Notes of a Heartbroken Narcissist is scored for timpani, two sets of chimes, bass drum, harp, piano double bass and suspended cymbals that are scratched by coins to create the strange, quiet opening. The chimes enter as do piano, harp and double bass in this haunting music, a landscape of bleak destruction. The music descends to the depths with piano and double bass in their lowest register along with strange percussion sounds. The bells continue to chime occasionally as if in memoriam. Eventually the music reduces to cymbals before harp picks out a theme. Slowly the music growls in the bass with piano and double bass before there is almost silence as cymbals quietly sound to end.

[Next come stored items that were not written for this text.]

Relaxed structures from a DFT study of Nb in place of Ti at the 180° domain wall on (100) in tetragonal PbTiO3

They can include metastable forms and reference structures, such as a clean host or a free molecule. Learned potentials proposed many of the starting structures, and made any amorphous part.

The defect with the wall at one place (NbO243Pb81Ti80, charge +1), relaxed in r2SCAN+rVV10:
405
Lattice="12.3987 0 0 0 11.7158 0 0.0004 0.0001 35.1343" pbc="T T T"
Pb 4.105 0.197 0.006
Pb 8.239 0.197 0.006
Pb 12.371 0.197 0.006
O 2.041 1.869 0.003
O 6.173 1.869 0.003
O 10.306 1.868 0.003
Pb 4.104 4.102 0.006
Pb 8.239 4.102 0.005
Pb 12.373 4.102 0.005
O 2.041 5.774 0.003
O 6.174 5.774 0.002
O 10.306 5.774 0.002
Pb 4.104 8.007 0.007
Pb 8.237 8.007 0.007
Pb 12.37 8.007 0.007
O 2.041 9.679 0.003
O 6.174 9.679 0.003
O 10.307 9.679 0.002
O 0.077 1.921 1.923
O 4.21 1.921 1.923
O 8.343 1.921 1.923
Ti 1.889 2.01 1.946
Ti 6.022 2.01 1.946
Ti 10.155 2.01 1.946
O 0.077 5.827 1.922
O 4.21 5.827 1.922
O 8.343 5.827 1.922
Ti 1.889 5.915 1.946
Ti 6.022 5.915 1.946
Ti 10.155 5.915 1.946
O 0.078 9.732 1.922
O 4.21 9.732 1.922
O 8.343 9.732 1.922
Ti 1.889 9.82 1.946
Ti 6.021 9.821 1.946
Ti 10.155 9.82 1.946
O 2.15 3.881 1.966
O 6.283 3.881 1.966
O 10.416 3.881 1.966
O 2.15 7.786 1.966
O 6.283 7.786 1.966
O 10.416 7.786 1.965
O 2.15 11.691 1.966
O 6.283 11.691 1.966
O 10.416 11.692 1.966
Pb 3.77 0.032 3.903
Pb 7.903 0.031 3.903
Pb 12.036 0.032 3.904
O 2.186 1.927 3.906
O 6.319 1.927 3.906
O 10.452 1.927 3.906
Pb 3.769 3.936 3.904
Pb 7.903 3.936 3.903
Pb 12.036 3.936 3.904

One Nation Under Two Flags comes as a shock as the wind ensemble loudly play a marching theme backed by xylophone in this almost caustic take on patriotic march themes with the music moving into a swing version of a march. Dissonant interruptions try to break up the rhythm before the music fragments into variations of the theme before returning to the lively, brash march to end.

Wood blocks give the rhythm of a ticking of a clock in Anniversaries before the rich sound of the wind instruments enter with a slow melancholy theme. The metronome marking for this movement is precisely quarter note (crotchet) = 60 making this final movement 9’ 11’’ long exactly. The ensemble weaves a sonorous, melancholy theme around the ever ticking wood blocks as lower wind instruments add deep mournful sonorities. Fairouz varies the textures as the movement progresses and grows inexorably louder, with xylophone and cymbal clashes joining as the music leads to a sudden end.

This impressive symphony receives a terrific performance by the University of Kansas Wind Ensemble.

The recording quality is excellent and there are informative booklet notes by Paul R. Laird, Professor of Musicology at the University of Kansas.